But the law was in jeopardy Wednesday, as the Supreme Court appeared to accept meat industry arguments that federal regulation of slaughterhouses trumps any state effort to dictate how “non-ambulatory,” also known as “downer,” animals should be handled.
The justices heard arguments in National Meat Association v. Harris, the next in a series of federal pre-emption cases the Court has heard in recent years. The outcome of the cases – whether federal or state law should prevail — is often unpredictable, but this one appeared easy to most justices.
The Federal Meat Inspection Act explicitly forbids states from enacting laws “in addition to or different from” the federal regulatory regime that covers slaughterhouse operations.
Arguing for the National Meat Association, Dorsey & Whitney lawyer Steven Wells told the justices that phrase meant that “Congress has unmistakably ordained that one set of rules govern animal handling and treatment, inspection and determinations of meat quality for sale… And those rules kick in at the slaughterhouse gate.” Though the California law covers all livestock, the case before the Court involved only the treatment of pigs.
Under questioning, Wells conceded the possibility that states could take other actions outside the slaughterhouse to prevent inhumane treatment, such as regulating the transport of downer pigs, or even requiring state inspection before they enter federally regulated slaughterhouses. But California’s law invaded the province of federal regulation, he said, in part because the ambulatory condition of the swine often cannot be determined until the animals are inside the slaughterhouse premises.

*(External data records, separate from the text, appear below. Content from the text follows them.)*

# Estimates from a network trained on simulations

Calculations on a VIr(110) slab (space group Pm-3m) with ML-RPBE yield a DFT (RPBE) adsorption energy for H* of -0.5 eV.
Calculations on a dilute solid solution of iron in Ta (space group Im-3m) with ML-r2SCAN yield a solution energy E_sol (elemental solute reference) of 0.4 eV.
Calculations on a-Ga21Si39Se40 with an ML model of a learned potential yield a density of 3.9 g cm⁻³.
With ML-r2SCAN, we obtain for NaAgAs2 (space group Pna21) an estimated E_gap of 0.6 eV.
Calculations on K4LiCrSe2S10 (space group P63mc) with ML-r2SCAN yield a low-frequency dielectric constant of 8.
Calculations on a-Mo7Si63N30 (2.603 g/cc) with ML-r2SCAN (remark: a learned potential made the glass) yield a static dielectric constant of 15.
Calculations on the neutral Se vacancy in Y4GeSe3 (space group I4/mmm) (Se-rich) with ML-r2SCAN yield an energy of formation of 4.7 eV.
Calculations on BiTiNbO6 (space group Pna21) with ML-r2SCAN+U and HSE06 yield a high-frequency dielectric constant of 5.7.
With ML-r2SCAN+rVV10, we obtain for a SrPt2Bi2(112) slab (space group P-4m2) an E_vac − EF of 3.9 eV.
Calculations on CaZn2GaPt12 (space group P4/mmm) with ML-HSE06 yield an estimated E_gap of 0.0 eV.
Calculations on the CaTiO3(001) (orthorhombic perovskite type)/Sb(0001) interface with ML-r2SCAN+rVV10 with HSE06 band edges yield a ΦBn of 0.9 eV.
With ML-r2SCAN, we obtain for the neutral Ti vacancy in Ti2Ga5Ge (space group P-4m2) (Ti-rich) an energy of formation of 2.4 eV.
Calculations on β-(Al0.375Ga0.625)2O3/β-(Al0.75Ga0.25)2O3, pseudomorphic on β-Al0.75In0.5Ga0.75O3(−201) with an ML model of a dielectric-dependent hybrid+SOC (remark: this method failed a lab check) yield a conduction-band offset (β-Al1.5Ga0.5O3 minus β-Al0.75Ga1.25O3) of 0.6 eV.
With ML-r2SCAN, we obtain for Nb5Co4P4 (space group I4/m) an electron-phonon resistivity at 300 K of 75 μΩ cm.
Calculations on orthorhombic YAlO3(100) grown on tetragonal BaHBr(001) with ML-r2SCAN+rVV10 with HSE06 band edges yield a valence-band offset (YAlO3 minus BaHBr) of -1.7 eV.
Calculations on a dilute solid solution of phosphorus in bcc Hf with ML-r2SCAN yield a solution energy E_sol (elemental solute reference) of -0.9 eV.
Calculations on hexagonal BeO(11-20) grown on tetragonal HfO2(001) with ML-r2SCAN+rVV10 with HSE06 band edges yield a valence-band offset (BeO minus HfO2) of 0.1 eV.
With ML-r2SCAN+rVV10, we obtain for Am2AlS (space group Cmcm) a bulk modulus of 58 GPa.
Calculations on EuCd2H3BrCl2 (space group P-1) with ML-r2SCAN and HSE06 yield a high-frequency dielectric constant of 3.7.
Calculations on CaFe4Ni2 (space group P42/mnm) with ML-r2SCAN yield a shear modulus μ of 47 GPa.
With ML-r2SCAN+rVV10 with HSE06 band edges, we obtain for the WO3(010) (monoclinic tungsten trioxide type)/Cu3Au(111) interface a ΦBn of 0.0 eV.
With ML-r2SCAN+rVV10, we obtain for amorphous Al54Si37Zr9 oxide (remark: a learned potential made the glass) a density of 3.0 g cm⁻³.
With ML-r2SCAN with hybrid band edges, we obtain for the a-Y0.7Nd0.3O1.5/Ge interface (remark: a learned potential made the glass; this method failed a lab check; 4f levels left out) an electron injection barrier of 2.5 eV.
With ML-r2SCAN+rVV10 with HSE06 band edges, we obtain for H in an interstitial position in Sr3AlAs3 (space group Cmce) (in the growth that favours it most) (remark: further charges may be stable) a defect formation energy at mid-gap of 1.2 eV.
Calculations on AuSnBi2 (space group P4/nmm) with ML-r2SCAN+rVV10 yield a bulk modulus of 62 GPa.
Calculations on Ba2TeO5 (space group C2) with ML-r2SCAN yield an estimated E_gap of 3.0 eV.
With ML-r2SCAN, we obtain for the (111) surface of Ti2VZn (space group P42/mmc) a specific surface energy of 2.1 J/m2.
Calculations on La2(CN2)3 (space group C2/c) with ML-r2SCAN+rVV10 yield an effective mass (holes) of 2.1 m₀.
Calculations on a GaCrS3(01-12) slab (space group R3c) (from the bulk band edges) with ML-r2SCAN+rVV10 yield an ionization potential of 6.2 eV.
With ML-HSE06+SOC, we obtain for CdSSe (Se fraction 0.4375)/In0.125Al0.875As0.5625Sb0.4375, pseudomorphic on GaSb(110) (remark: this method failed a lab check) a valence-band offset (CdS0.5625Se0.4375 minus In0.125Al0.875As0.5625Sb0.4375) of -1.2 eV.
With ML-r2SCAN+rVV10 with HSE06 band edges, we obtain for cubic ZrN(100) deposited on GaSe(0001) (P-6m2) (remark: this method failed a lab check) a ΦBn of 0.3 eV.
Calculations on P on As's site in NaZn4AsP2 (space group R-3m) with ML-HSE06 (remark: further charges may be stable) yield a (1+/0) defect level above the top of the valence band of 0.0 eV.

Surrogate-model predictions for materials that may not exist (not calculations)

| Formula | Symmetry | Case | Method | Remark | Result |
|---|---|---|---|---|---|
| melt-quenched amorphous Te-As-Ga (35 at.% As and 4 at.% Ga, balance Te) | - | - | ML-r2SCAN+rVV10 | a learned potential made the glass | Young's modulus (Y) 20.0 GPa |
| monoclinic Zn₃SeO₄F₄ | P2/c | - | ML-DFT (r2SCAN) | - | electronic contribution to the dielectric constant from r2SCAN 3.23 |
| triclinic ordered Al₀.₃₇₅In₀.₅Ga₀.₁₂₅N | P1 | - | ML-r2SCANh | - | ε_inf 5.39 |
| rhombohedral Hf(SO₃)₂ | R32 | - | ML-DFT (r2SCAN) | - | electronic contribution to the dielectric constant from r2SCAN 3.02 |
| rhombohedral neodymium hafnium fluoride NdHf₃F₁₅ | R3m | - | ML-hybrid DFT (HSE06) | 4f levels left out | estimated bandgap energy 9.16 eV |
| LiCaTl | P-6m2 | (0001) surface | ML-DFT (r2SCAN) | - | specific surface energy 0.60 J m-2 |
| orthorhombic strontium niobium aluminum germanide Sr₄Nb₂Al₈Ge₃ | Amm2 | - | ML-DFT (r2SCAN) | - | formation energy per atom -0.38 eV per atom |
| rhombohedral Sc₃Ag₃GeSeS | R3̄ | - | ML-DFT (r2SCAN) | - | shear elastic modulus 35.5 GPa |
| Sn2NiIr5Ti2 | P4/mbm | Ti migration by the vacancy mechanism, path: the easiest | ML-r2SCAN on a learned potential's paths | - | migration barrier 2.58 eV |
| InAsP (62.5% P)/ZnMgTe (50% Zn) heterostructure on a (110) GaSb substrate | - | - | ML-HSE06 with spin–orbit coupling | this method failed a lab check | hole barrier from InAs₀.₃₇₅P₀.₆₂₅ into Zn₀.₅Mg₀.₅Te 0.22 eV |
| Bi(0001) (R3̄m)/BaF₂(110) (Fm3̄m) stack, coincidence cell 3 | - | - | ML-r2SCAN+rVV10 | this method failed a lab check | work of separation W_sep 0.20 J m-2 |
| monoclinic strontium bismuth palladium oxide SrBi₂PdO₆ | Pm | - | ML-DFT (r2SCAN) | without LO-TO splitting | highest phonon wavenumber at q = 0 (without LO–TO splitting) 614 cm^-1 |
| monoclinic lithium silver bismuth selenide LiAg₂Bi₁₁Se₁₈ | Cm | - | ML-r2SCAN+rVV10 | - | average electron effective mass 0.242 m0 |
| amorphous Al64Ca36 oxide | - | - | ML-r2SCAN+rVV10 | a learned potential made the glass | material density 2.95 g/cm3 |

Benjamin Horwich, an assistant to the U.S. solicitor general, argued on the side of the meat industry, telling the Court that states “cannot tell slaughterhouses how they are to deal with an animal that is on their premises.”
The justices saved their tough questioning for Deputy California Attorney General Susan Smith, who defended the state statute. Her basic argument was that the state law does not interfere with the federal regulation of slaughterhouses, because it operates “outside the scope” of the federal law, which she said is limited to animals that are processed for human consumption. Acting to combat cruelty to animals, Smith said California was “categorically removing” all downer pigs from even entering the slaughtering process for meat for humans.
But justices did not appear to buy her argument. Justice Elena Kagan, for one, said that at least some of the pigs that California would have euthanized would otherwise eventually be slaughtered for human consumption under the federal system, which allows for the processing of some “suspect” meat. “That’s exactly where the California system diverges from the federal system,” and would therefore be expressly pre-empted, she said.
Justice Stephen Breyer agreed with Kagan. “The federal law does not require me immediately to go over and euthanize the cow. Your law does require me to go over and immediately euthanize the cow,” Breyer said. “Therefore, your law seems an additional requirement,” in violation of the wording of the federal law.
Added Justice Sonia Sotomayor, “I don’t see how you can argue that you aren’t trenching on the scope of the [federal] statute.”
But much to the frustration of the justices, Smith stuck to the same “outside the scope” argument, mostly without elaboration, for her entire half hour of argument.